Date of Award

5-22-2024

Document Type

Thesis

Degree Name

Master of Arts (MA)

Department

History

First Advisor

Christopher Steinke

Committee Members

Linda Van Ingen; Nathan Tye; William Stoutamire

Keywords

Boarding Schools;Carlisle;Indigenous Americans;Native Americans;Omaha;Women

Abstract

Of the 10,000 students who attended Carlisle Indian Industrial School, 123 of them were members of the Omaha Nation. Of those 123, 42 were girls between 11 and 23. Focusing the study on the 42 girls from the same cultural group, who had the shared experience of attending Carlisle allows for an in-depth analysis of how gender, race, age, and culture influenced the experienced assimilation tactics used in education, land, and legal systems.

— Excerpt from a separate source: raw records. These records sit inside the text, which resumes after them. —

Calculated properties

formula, symmetry, case, theory, remark, result
adsorbate-free Si(001)-(2x1), -, "gain peak (mostly the Si-H stretch of SiH bonded to three Si) in the infrared difference spectrum (after less before, reacting groups only, field normal to the surface, 20 cm-1 line width) of the step NH3(g) → NH2* + H* (at the two atoms of one dimer (bare Si and bare Si)), simulation cell of 2.4 nm²", r2SCAN+rVV10, the product may have lower forms, harmonic wavenumber 2155 cm-1
clean W(110), -, "reaction HfCp(NMe2)3 → C11H22HfN3* + H* (by C-H scission; HfCp(NMe2)3 = (cyclopentadienyl)tris(dimethylamido)hafnium) at a full inhibitor layer of HCOOH (bound by HCOOH → CHO2* + ½ H2; 7.4 per nm²), less one molecule per cell,, supercell area of 1.48 nm²", rev-vdW-DF2//r2SCAN+rVV10, "not checked against measurements; a product has no bond to the surface, and might desorb", reaction energy (from the separated reactants to the adsorbed products) 0.00 eV
gaseous VO(NH2)3, -, name: triamidooxovanadium, B2GP-PLYP-D3(BJ)//ωB97X-D3(BJ), not checked against measurements, vertical electron affinity -0.61 eV; adiabatic electron affinity 0.55 eV; anion vertical detachment energy 1.20 eV
TaHgS2, R-3m, relaxed using the r2SCAN functional, LAK, "without dispersion, so weakly bound layers or chains may lie too far apart; the lattice has imaginary phonons at 295 K in one or more functionals", mean Fermi velocity 6.05 ×10⁵ m/s
gas-phase reaction Zr(MeCp)2Me(OMe) + NH3 → Zr(MeCp)Me(NH2)(OMe) + MeCpH, -, -, PBE0-D3(BJ), not checked against measurements, reaction enthalpy at 298 K 87.1 kJ/mol; reaction entropy at 298 K and 1 bar 63 J/(mol K)
CH3CH2OH adsorbed on Mo(110) precovered with 5.3 Br per nm², -, 1.12 nm² cell, rev-vdW-DF2, "this method missed its lab check on clean surfaces; the layer rearranges into a higher form than its reference, and a lower one may exist", adsorption energy (negative if bound) -0.76 eV; change in adsorption energy from the clean surface (positive if weaker) 0.17 eV
amorphous In-Ga-Zn oxide (In:Ga:Zn = 1:1:4), -, "In atom (with a share of the trapped electrons; neighbours O at 2.05, 2.06 and 2.08 Å; nearest metal In at 2.66 Å; 2.49 Å from the defect) at interstitial H (charge -1; as a hydroxyl; nearest metals Zn at 2.2 Å, Zn at 2.3 Å, In at 2.5 Å, Zn at 2.7 Å and Zn at 2.9 Å)", r²SCAN, "a learned potential made the glass; metals trap two of the electrons, and in HSE06 such forms are almost never as stable as charge +1; includes a lasting rearrangement of the glass", gain of s electrons in the atom's sphere (relative to the same atom without the defect) 0.12
F-atom loss on electron ionization of gaseous RhF(CO)2 (products: Rh(CO)2⁺ + F + 2 e⁻), -, -, CCSD(T)//ωB97X-D3(BJ), not checked against measurements; a ground state's spin is unsure, thermochemical threshold energy at 0 K 12.27 eV
"HfO2 (polar orthorhombic, No. 29) doped with Sc and Ta on 6.25% and 6.25% of the cation sites respectively", -, "zero stress, one Hf28Sc2Ta2O64 SQS supercell, coherent switching path through the t-phase", DFT-LDA, the same calculation in r2SCAN+rVV10 missed its lab check; real films switch at far lower fields, intrinsic coercive field from the path's steepest slope (forward) 18.2 MV/cm; intrinsic coercive field from the path's steepest slope (backward) 20.0 MV/cm
F⁻ attack on a GeF3-OGe(OH)3 cluster representing GeO2 with Ge–O bond rupture in aqueous medium, -, "extra explicit waters: 3, etchant: 1 M, mechanism: associative", LC-ωPBE-D3(BJ)/SMD//B3LYP-D4, this method missed its lab check, "Gibbs energy of the reactant complex relative to the separated reactants (25 °C) 20.9 kJ/mol; Gibbs energy of the first intermediate relative to the separated reactants (adduct, 25 °C) -55.9 kJ/mol; Gibbs energy of the second transition state relative to the separated reactants (Ge-O forms, 25 °C) -45.6 kJ/mol; Gibbs energy of the second intermediate relative to the separated reactants (adduct, 25 °C) -77.3 kJ/mol; Gibbs energy of the third transition state relative to the separated reactants (3 H transfers, 25 °C) -46.7 kJ/mol; Gibbs energy of the third intermediate relative to the separated reactants (adduct, 25 °C) -61.3 kJ/mol"
Si vacancy near the interface of SiO2 on 4H-SiC(11-20), -, "site coordinated to 4 C in the 4H-SiC layer, at a distance of 3.8 Å from interface 2", HSE, one site in one model; this method missed its lab check, transition level above valence band of 4H-SiC (-1/-2) 2.30 eV; transition level below conduction band of 4H-SiC (-1/-2) 0.83 eV; transition level above valence band of amorphous SiO2 (-1/-2) 4.42 eV; transition level below conduction band of amorphous SiO2 (-1/-2) 3.05 eV; transition level above valence band of 4H-SiC (-2/-3) 2.82 eV; transition level below conduction band of 4H-SiC (-2/-3) 0.32 eV
capture of a free electron by vapor-phase W(CO)2(N2) with dissociation to W(CO)2⁻ + N2, -, -, B2GP-PLYP-D3(BJ)//ωB97X-D3(BJ), not checked against measurements, thermochemical threshold energy at 0 K -0.03 eV
wurtzite Al0.67Sc0.33N co-doped with Mg (2.08% of cation sites) and Hf (2.08% of cation sites), -, "zero stress, one Al30Sc16HfMgN48 special quasirandom structure (SQS)", r2SCAN+rVV10, not checked against measurements, lattice constant a 3.280 Å; lattice constant c 4.993 Å
Rh (rhodium), Fm-3m, "vacancy-assisted Mo migration, on the Rh sublattice, in a pair with one Rh vacancy", RPBE on r2SCAN geometries, "not checked against measurements; a lower, disordered structure isn't counted", migration barrier (in all three dimensions) 1.87 eV; top of the highest hop in which the guest moves (above the lowest guest-vacancy pair) 1.87 eV; solute-vacancy binding energy (positive if they attract) -0.05 eV
the reaction PH* → H* + P* on Si-terminated MnP-type RhSi(011) (axes b < a < c), -, -, RPBE//rev-vdW-DF2, -, activation barrier from the adsorbed reactant 0.56 eV
orthorhombic tantalum nickel selenide, -, "relaxed using the r2SCAN functional, a the shortest axis and c the longest", PBEsol + Boltzmann transport with a constant mean free path, "the same calculation in r2SCAN missed its lab check; without dispersion, so weakly bound layers or chains may lie too far apart; the mean Hall coefficient's sign depends on the scattering that is assumed; so anisotropic that a polycrystal's value can lie far from the mean", ordinary weak-field Hall coefficient at 295 K (negative if electron-like) (field along a) -147 ×10⁻¹⁰ m³/C; ordinary weak-field Hall coefficient at 295 K (negative if electron-like) (field along b) 60.6 ×10⁻¹⁰ m³/C; ordinary weak-field Hall coefficient at 295 K (negative if electron-like) (field along c) -34.3 ×10⁻¹⁰ m³/C; ordinary weak-field Hall coefficient at 295 K (negative if electron-like) (averaged over directions) -40.2 ×10⁻¹⁰ m³/C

Historian David Wallace Adams states that the reformers thought the “Indian problem” could be solved through “education, land, and law.” This thesis examines the Omaha girls who attended Carlisle Indian Industrial School between 1882 and 1918 to prove the girls did not reach the assimilation outcome desired by reformers. Rather than assimilating into white settler colonialism, the girls used education, law, and land to resist assimilation, maintain Indigenous sovereignty, and continue Indigenous community and culture.